A rare and absolutely superb limited edition linocut of a Thames-side power station at night, one of Leslie Ward’s best known works, numbered 17 of only 30, mounted but unframed.


Artist: Leslie Moffat Ward, (1888-1978)


Title and date: The Power House, c.1930


Size: 31.0 x 26.0 cms.


Description

Artist description:

Born in Worcester, Leslie Ward’s family moved to Bournemouth in 1895 and he lived for most of his life in the town’s Springbourne area. He won a scholarship to the Drummond Road Art school in Bournemouth where he studied under Lister Lobley and went on to teach there. He was also a student at the Royal Academy School and won a gold medal in a national competition of the School of Art 1909 to 1910.

He is one of England’s most significant twentieth-century painter-printmakers, his evocative etchings, lithographs, linocuts and wood engravings capture a disappearing world of tranquil countryside and bustling waterways, his monochrome prints reveal a mastery of atmosphere, light and shade. His passion for working boats and industrial architecture took him to the Humber, Medway and of course, to the Thames.

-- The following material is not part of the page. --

First-principles data

We ran PBEsol+D3(BJ) on the (10$\bar{1}$1) face of intermetallic AgSnBi in R$\bar{3}$m, rhombohedral (11.5 Å thick layer) and found that its work function φ is 4.4 eV. We ran BLYP on the (111) face of thallium rhenium chloride Tl$_2$ReCl$_6$ in Fm$\bar{3}$m, cubic (11.2 Å thick layer) (remark: not the ground state) and found that its maximum site-projected spin moment is 2.100 Bohr magnetons. When the (11$\bar{2}$0) face of lanthanum lutetium oxide LaLuO$_3$ in P3m1, trigonal (5.6 Å thick layer) is calculated with AM05, the ionisation energy is 3.6 eV. When a P atom occupying a Bi lattice site in intermetallic SrPd$_2$Bi in R$\bar{3}$m, rhombohedral (on 1 of 8 sublattice sites) is calculated with r2SCAN, the substitutional energy is -0.1 eV. When the cobalt carbide Co$_2$C in Pnnm, orthorhombic is calculated with LDA, the average DOS within approximately ±0.2 eV of the Fermi level is 0.934 states/eV per atom. When the (100) surface of NaPSe3 in P-1 (17.6 Å film) is calculated with HSE06, the E$_{surf}$ is 0.1 J/m2. We ran r2SCAN on the (10$\bar{1}$0) face of hafnium copper silicide Hf$_3$Cu$_4$Si$_2$ in P$\bar{6}$2m, hexagonal (10.8 Å thick layer) and found that its average nearest-neighbour interatomic distance is 2.481 Å, its slab thickness between the outermost nuclei is 9.517 Å and its minimum distance between any two atoms is 2.394 Å. We ran AM05 on the (100) face of intermetallic LaAuZn$_2$In in I$\bar{4}$m2, tetragonal (6.5 Å thick layer) (remark: doubtful: it includes the strain energy of another functional's geometry) and found that its E$_{surf}$ is 1.2 J/m2. We ran r2SCAN on the (11$\bar{2}$0) face of intermetallic Ru$_4$Rh$_3$Ni in P$\bar{6}$m2, hexagonal (5.4 Å thick layer) and found that its E$_{surf}$ is 3.0 J/m2. When intermetallic TiWCoPt in Pmmm, orthorhombic is calculated with r2SCAN+SOC, the average DOS within approximately ±0.4 eV of the Fermi level is 0.811 states/eV per atom. When the cobalt nickel silicide CoNiSi in Pnma, orthorhombic is calculated with MACE-MPA-0 (machine-learned potential), the volume is 11 A^3/atom. We ran PBEsol on intermetallic ScV$_4$Ru$_5$ in P4/mmm, tetragonal and found that its c$_{33}$ is 335.9 GPa, its c$_{44}$ is 101.2 GPa, its Poisson's ratio (Hill) is 0.325, its v$_L$ (polycrystal) is 6.322 km/s, its polycrystalline shear wave velocity is 3.222 km/s and its θ$_D$ from the mean sound velocity is 449.7 K.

His first solo exhibition was in Bournemouth in 1930, he was elected Associate of the the Royal Society of Painter Etchers in 1916 and a full member in 1936. He exhibited regularly at the Royal Academy from 1915 and with the Royal Society of Painters, Etchers and Engravers, The Society of Graphic Art, The Walker Art Gallery in Liverpool, The Royal Institute of Painters in Watercolours. His work is held in the Russell Cotes Art Gallery in Bournemouth and public galleries in Hastings, Eastbourne, Southampton, Oldham, Cheltenham, The Victoria and Albert and the British Museum.